The idea of a European cup competition was shaped after World War I which brought the defeat and collapse of the Austro-Hungarian Empire. The centre of this idea were the Central European countries that, at this time, were still leading in continental football. In the early 1920s they introduced professional leagues, the first continental countries to do so. Austria started in 1924, followed by Hungary in 1925 and Czechoslovakia in 1926. In order to strengthen the dominance of these countries in European football and to financially support the professional clubs, the introduction of the Mitropa Cup was decided at a meeting in Venice on 17 July, following the initiative of the head of the Austrian Football Association (ÖFB), Hugo Meisl. Moreover, the creation of a European Cup for national teams - that unlike the Challenge Cup and the Mitropa Cup would not be annual - was also part of the agreement. The first matches were played on 14 August of that year. The competition was between the top professional teams of Central Europe.
Initially two teams each from Austria, Hungary, Czechoslovakia and Yugoslavia entered, competing in a knock-out competition. The countries involved could either send their respective league winners and runners-up, or league winners and cup winners to take part. The first winners were the Czech side, AC Sparta Prague. In 1929 Italian teams replaced the Yugoslavian ones. The competition was expanded to four teams from each of the competing countries in 1934. Other countries were invited to participate - Switzerland in 1936, and Romania, Switzerland and Yugoslavia in 1937. Austria was withdrawn from the competition following the Anschluss in 1938. In 1939, prior to the start of WW II, the cup involved only eight teams (two each from Hungary, Czechoslovakia and Italy and one each from Romania and Yugoslavia). The level of the competing nations is clearly shown by Italy's two World Cup titles (1934 & 1938), Czechoslovakia's (1934) and Hungary's (1938) World Cup final, and Austria's (1934) and Yugoslavia's (1930) semi-finals.

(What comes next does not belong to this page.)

compound  space group  system  method  result
Sr2ErMoO6  P21/c  -  r²SCAN  energy of formation -3.1 eV/atom
molybdenite (molybdenum(IV) sulfide)  P63/mmc  Li-for-Mo substitution  the study of a defect in HSE06 (in r²SCAN+rVV10's lattice)  defect's acceptor level by HSE06, above the valence-band top 0.25 eV; defect's deepest level by HSE06, from the nearer band edge 0.44 eV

Out of the eleven different teams competing in the first three World Cups, five were part of the Mitropa Cup.
A tournament was started in 1940, but abandoned before the final match due to World War II. Again, only eight teams competed, three each from Hungary and Yugoslavia and two from Romania. Hungarian Ferencváros and Romanian Rapid (which had won on lots after three draws) qualified for the final, but did not meet because the northern part of Transylvania (lost shortly after World War I) was ceded back to Hungary from Romania. After World War II, the cup was resumed in 1951, initially as Zentropa Cup. The Cup, once again named Mitropa Cup, lost much of its status because of the introduction of other European club competitions, and faced an ongoing decline. By the 1980s it was competed for between the second division champions of the participating countries. It was last played for in 1992, and won by Yugoslav side Borac Banja Luka in front of fewer than a thousand spectators.